On some such systems, if one attempts to read a 16-bit value from an odd address, the processor will read two consecutive addresses, using half of one value and the other half of the other value, as though one had performed two single-byte reads and combined the results. This is called an unaligned memory access. On other systems, such an operation will result in a bus fault, which generally triggers some form of interrupt which may or may not be able to do something useful about it. Hardware to support unaligned accesses is rather complicated, and designing code to avoid unaligned accesses is generally not overly difficult. Thus, such hardware generally only exists either on processors that are already very complicated, or processors which will be running code that was designed for processors that would assembly multi-byte registers from single-byte reads (e.g. on the 8088, every 16-bit read required two 8-bit memory fetches, and a lot of 8088 code was run on later Intel processors).
I have a small confusion.
When we talk about 32-bit architecture and 64-bit architecture what do we actually mean. Do we mean that a 32 bit architecture has 32 bit registers OR 32 bit address-bus OR 32-bit data bus.
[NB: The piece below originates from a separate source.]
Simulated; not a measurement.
{"formula": "K3Gd(BO3)2", "space_group": "Pnnm", "property": "orbital make-up of the electronic states", "method": {"name": "r²SCAN, with Löwdin's projections of the states", "program": "our DFT code", "known_error": "In our tests on 61 crystals, our DFT code and VASP agreed within 0.05 eV on a centre and 1 point on a share nine times in ten, but another choice of orbitals often changes a share by 10 to 60% of itself, and typically moves a centre by 0.1 eV, or by 0.3 for an early metal's d and 0.7 for a metal's p."}, "notes": ["Our DFT code projects the states on free atoms' orbitals, made orthogonal by Löwdin's method, and our own script averages over energy, so counts and shares are approximate.", "A shell's centre is the mean energy of the middle 80% of its filled states, over all its element's atoms, and its marks are the means around their 10% and 90% points. Its count includes its share of the bonds, so a formally empty shell has one too.", "What a shell has below the lowest energy that is counted, as in the 2s bands of N, O and F, is left out, so its count can be short.", "r²SCAN puts Gd's filled 4f states about 3 eV too high, and its empty ones too low.", "Energies are from the valence-band top, and states are counted down to −12 eV, or −17 for K 3p. A shell may have gaps between its marks, so its centre is a mean and needn't be a level. Weight in a distant band can pull a mark far out, and the centre too.", "The shares of the highest filled and the lowest empty state are means over any states that are degenerate with them. Those within 0.3 eV can differ, since a flatter band nearby can outweigh that state.", "The d shell of Gd is wide enough to take in part of the neighbours' states, so its weight in the filled states can be too high.", "These states are calculated without spin–orbit coupling, which would split Gd 4f.", "The remaining notes are on the crystal's structure and ground state.", "The gap in r²SCAN is typically 20 to 30% too narrow, by our tests.", "r²SCAN can choose the wrong magnetic order, or give one to a crystal that really has none."], "caution": "Some of these results are doubtful; see the notes after them.", "values": {"filled_shells": {"K 3p": {"electrons_per_atom": 6.0, "centre_eV": -12.45, "lower_mark_eV": -12.8, "upper_mark_eV": -12.2}, "Gd 5d": {"electrons_per_atom": 1.3, "centre_eV": -3.21, "lower_mark_eV": -5.9, "upper_mark_eV": -1.2}, "Gd 4f": {"electrons_per_atom": 7.1, "centre_eV": -2.55, "lower_mark_eV": -2.8, "upper_mark_eV": -2.0}, "B 2p": {"electrons_per_atom": 1.1, "centre_eV": -4.15, "lower_mark_eV": -4.9, "upper_mark_eV": -3.5}, "O 2p": {"electrons_per_atom": 5.0, "centre_eV": -2.5, "lower_mark_eV": -5.3, "upper_mark_eV": -0.7}}, "shares_within_0.3_eV_of_the_valence_band_top_percent": {"O 2p": 97, "Gd 4f": 1, "Gd 5d": 1, "the rest": 1}, "shares_within_0.3_eV_of_the_conduction_band_bottom_percent": {"Gd 5d": 4, "O 2p": 2, "B 2p": 1, "the rest": 93}, "shares_of_the_highest_filled_state_percent": {"O 2p": 99, "the rest": 1}, "shares_of_the_lowest_empty_state_percent": {"Gd 5d": 4, "the rest": 95}, "other_spins_edge_below_the_valence_band_top_eV": 0.0, "other_spins_edge_above_the_conduction_band_bottom_eV": 0.05, "top_and_bottom_have_opposite_spins": false}, "structure": {"cell": {"a": 6.837, "b": 9.46, "c": 5.574}, "sites": [["K", "2a", 0, 0, 0], ["K", "4g", 0.229, 0.3319, 0], ["Gd", "2d", 0, 0.5, 0.5], ["B", "4g", 0.238, 0.6658, 0], ["O", "4g", 0.3038, 0.804, 0], ["O", "8h", 0.2038, 0.5967, 0.2147]], "relaxed_in": "r²SCAN", "starting_structure": "a guess, made by putting other elements into another crystal's structure, and relaxing or resizing it with learned potentials"}, "ground_state": {"method": "r²SCAN", "program": "our DFT code", "energy_above_hull_meV_per_atom": 0, "magnetic_order": "ferromagnetic", "kind_of_order_is_decided_in_this_method": false}, "notes_on_the_results": {"notes": ["The highest energy at which K 3p holds most of the states is −12.17 eV, and the next band begins 5.80 eV above that.", "The rest of the states lies in shells that aren't named, such as most elements' outer s, or in no orbital, as between the atoms. At the conduction-band bottom it is so large that the named shells are a poor description. Most metals' empty p shells aren't projected on, so their neighbours' counts and shares take in part of that weight.", "The remaining notes are on the crystal's structure and ground state.", "The magnetic order is undecided, since the lowest states are too close to rank with confidence."]}, "run_times": {"this_property": ["Our DFT code, r²SCAN single point with density of states (24 atoms, 60 k-points, 480-point k-mesh for the density of states, spin-polarised): 78 s on 16 vCPUs (Intel Xeon)."]}}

What is generally implied?
I would say that usually, this would mean that a 64-bit system has 64-bit address registers. In modern systems, data registers are usually at least as large as the address registers, so the data registers and data bus would likely be equivalently sized.
A 64-bit system, however, usually does not have a 64-bit address bus. There's no point, since there hasn't been enough RAM manufactured in the history of the planet to need a full 64 bit physical address bus. A given system will have a maximum amount of physical RAM that it can address, based on the width of its address bus.
We mean that we have 64 bit of address space for programs.
This usually means that we have 64 bit registers in the CPU (makes sense to have the registers in pointer size) and so on...
a 32 bit architecture means that the ALU (description) is capable of computing 32-bit words. The databus (width) and the registers are included in this definition, as well as adressing.
It means that the registers and stack (!) have a width of 32/64 bits. Address-spaces are often much smaller, see here:
In principle, a 64-bit microprocessor can address 16 exabytes of memory. In practice, it is less than that.
For example, the AMD64 architecture as of 2011 allows 52 bits for physical memory and 48 bits for virtual memory.
wikipedia-link
Well! Thanks a lot for your inputs.
After reading through a lot of articles and online material, I think now I my confusion is no more.
So I would like to briefly summarize.
n-bit CPU:
An n-bit CPU only means that it has n-bit registers which implies an n-bit word size. Don't give a second thought on address/data bus size.
As an example, consider Motorola 68000 processor - which comes in a 32-bit variant ie it is called a 32-bit processor but it has 16-bit data bus and 24-bit address bus. Due to its 24-bit address bus, it can address only 2^24 ie 16 MB of RAM.
Address bus only tells how much RAM can be addressed whereas data bus tells how many units of data can be transferred in one cycle.
68000 processor can thus transact only 2 Bytes of data due to 16 bits in data bus.